UK Championship Snooker Betting: Laid back Fu meets resurgent Murphy in Final showdown
Marco Fu's relaxed manner is the perfect foil for his ruthless temperament, says David Hendon. But can he see off Shaun Murphy to become only the third non-British player to win the UK Snooker Championship?
Marco Fu is an inscrutable presence on the snooker table. He rarely shows emotion and his steady but deadly effective style resembles that of his coach Terry Griffiths, the 1979 world champion. Like Griffiths, Fu's relaxed, friendly persona camouflages a ruthlessly determined streak. When he's playing well, you have to scrape him off the table.
His cue action was described by one newspaper this week as 'metronomic' and he ended up calling the tune against Ali Carter in the semi-finals, coming from 5-2 down to win 9-7. Carter, whose ability to play under pressure improved greatly in 2008, clearly grew edgy in the face of Fu's deadpan efficiency. Fu has a very good record - about level in terms of wins - with Ronnie O'Sullivan and one of the reasons for this is that while the Rocket wears his heart on his sleeve, Fu keeps his feelings inside.
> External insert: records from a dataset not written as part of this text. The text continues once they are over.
Computed values

SrN3Br (space group P2_1/m), constrained to the SrN3Cl lattice by r²SCAN+D3(BJ) (remark: without LO-TO splitting) => ω_max(Γ) 2182 cm⁻¹
SiGe (space group P-6m2) by HSE06 hybrid DFT (remark: without LO-TO splitting) => ω_max(Γ) 475 cm⁻¹; vs observed: Si0.5Ge0.5 (diamond-type random alloy, Fd-3m): highest zone-centre phonon = 490 cm⁻¹ (film, 300 K, Raman scattering)
Mg2PbSiAs4 (space group I-4) by BEEF-vdW (remark: without LO-TO splitting) => ω_max(Γ) 355 cm⁻¹
In3Ga2P5 (space group R3m) by DFT (PBEsol) (remark: without LO-TO splitting) => ω_max(Γ) 369 cm⁻¹
SrIr2O6 (space group P-31m), +3.6% shear strain between [11-20] and [1-100] by r2SCAN meta-GGA (remark: doubtful; without LO-TO splitting) => ω_max(Γ) 675 cm⁻¹
zinc-blende CdSe (space group F-43m), -3% uniaxial strain along [110] by SevenNet-l3i5 (machine-learned potential) (remark: without LO-TO splitting) => ω_max(Γ) 166 cm⁻¹; vs observed: unstrained CdSe (zincblende, F-43m): zone-centre TO phonon = 169 cm⁻¹ (300 K)
CuAl3P2Se2 (space group P-4m2), (001) in-plane biaxial strain of +2% by r2SCAN meta-GGA (remark: without LO-TO splitting) => ω_max(Γ) 438 cm⁻¹
ScRhZn4 (space group F-43m) by DFT (PBEsol) (remark: without LO-TO splitting) => ω_max(Γ) 349 cm⁻¹
Ni6BSn2 (space group Fm-3m) by PET-OMat-S (machine-learned potential) (remark: without LO-TO splitting) => ω_max(Γ) 622 cm⁻¹
B3N2P (space group Imm2), (100) biaxial strain, ε_∥ = +3.6%, ε_⊥ = 0 by DFT (PBEsol) (remark: without LO-TO splitting) => ω_max(Γ) 909 cm⁻¹
Au4In3GaO8 (space group P-3m1) by DFT (PBEsol) (remark: without LO-TO splitting) => ω_max(Γ) 658 cm⁻¹
Ga3AlP2Sb2 (space group Cmm2), [001] axis strained uniaxially by +3% by HSE06 hybrid DFT (remark: without LO-TO splitting) => ω_max(Γ) 386 cm⁻¹
ZrPtGa (space group P63/mmc), +1.5% uniaxial strain along [11-20] by PET-MAD-S 1.6 (machine-learned potential) (remark: without LO-TO splitting) => ω_max(Γ) 257 cm⁻¹
In2GaAlSb4 (space group I-4) by r2SCAN meta-GGA (remark: without LO-TO splitting) => ω_max(Γ) 308 cm⁻¹
Ca2SnTe3 (space group P-3m1) by DFT (PBEsol) (remark: without LO-TO splitting) => ω_max(Γ) 214 cm⁻¹
Cd3Zn3Se5Te (space group P3m1) by Stillinger-Weber (force field) (remark: without LO-TO splitting) => ω_max(Γ) 317 cm⁻¹
AgCuF6 (space group P312) by PET-OMat-S (machine-learned potential) (remark: without LO-TO splitting) => ω_max(Γ) 474 cm⁻¹
KIF2 (space group P6_3/mmc), (10-10) in-plane biaxial strain of +1.5% by PET-MAD-S 1.6 (machine-learned potential) (remark: without LO-TO splitting) => ω_max(Γ) 476 cm⁻¹
CsRbGe2F6 (space group Pm) by PBE0-1/3+SOC (remark: without LO-TO splitting) => ω_max(Γ) 576 cm⁻¹
alpha-GeTe (space group R3m), strained +0.75% in shear between [0001] and [1-100] by AM05 (remark: without LO-TO splitting) => ω_max(Γ) 123 cm⁻¹; vs observed: unstrained GeTe (rhombohedral ferroelectric, R3m): highest zone-centre phonon = 127 cm⁻¹ (Raman scattering)
Hf3Se5Te (space group P3m1) by r²SCAN+D3(BJ) (remark: without LO-TO splitting) => ω_max(Γ) 228 cm⁻¹
Ti2HgCl4 (space group C2/m) by r²SCAN+D3(BJ) (remark: without LO-TO splitting) => ω_max(Γ) 403 cm⁻¹
Al4PAsSb2 (space group R3m), +2.4% shear strain between [1-100] and [11-20] by r2SCAN meta-GGA (remark: without LO-TO splitting) => ω_max(Γ) 424 cm⁻¹
TiRuAl2 (space group F-43m) by B1WC (remark: without LO-TO splitting) => ω_max(Γ) 391 cm⁻¹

And he is some player, certainly the best Hong Kong has ever produced. Fu, who can be backed at [2.52] to win today's final, was educated in Canada, land of many a fine cueist of days gone by, most notably the 1980s triumvirate of Cliff Thorburn, Kirk Stevens and Bill Werbeniuk. He made an immediate impact on the circuit by reaching the final of his first professional event, the 1998 Grand Prix, where Stephen Lee beat him 9-2. Fu was soon a part of the elite top 16 but, unusually, decided to change his technique because he felt he needed to improve to cut it at the very highest level. It affected his form and he looked in danger of not fulfilling an obvious potential.
He turned a corner by coming within a frame of reaching the 2006 world final - losing out 17-16 to Peter Ebdon - and landed his first ranking title at the Grand Prix 14 months ago with a 9-6 defeat of O'Sullivan. If he wins the UK Championship today he will be only the third non-British player, after Ireland's Patsy Fagan and Ding Junhui of China, to capture snooker's second biggest prize.
But first of all he has to get past a resurgent Shaun Murphy, who last night put Stephen Maguire to the sword 9-4. Murphy did not play particularly well but, unlike Maguire, was able to internalise whatever frustration he felt. The fiery Scot, on the other hand, was obviously fed up from an early stage and in the fourth frame smashed the cue ball off two cushions into the pack of reds while snookered to gift Murphy a two-frame advantage.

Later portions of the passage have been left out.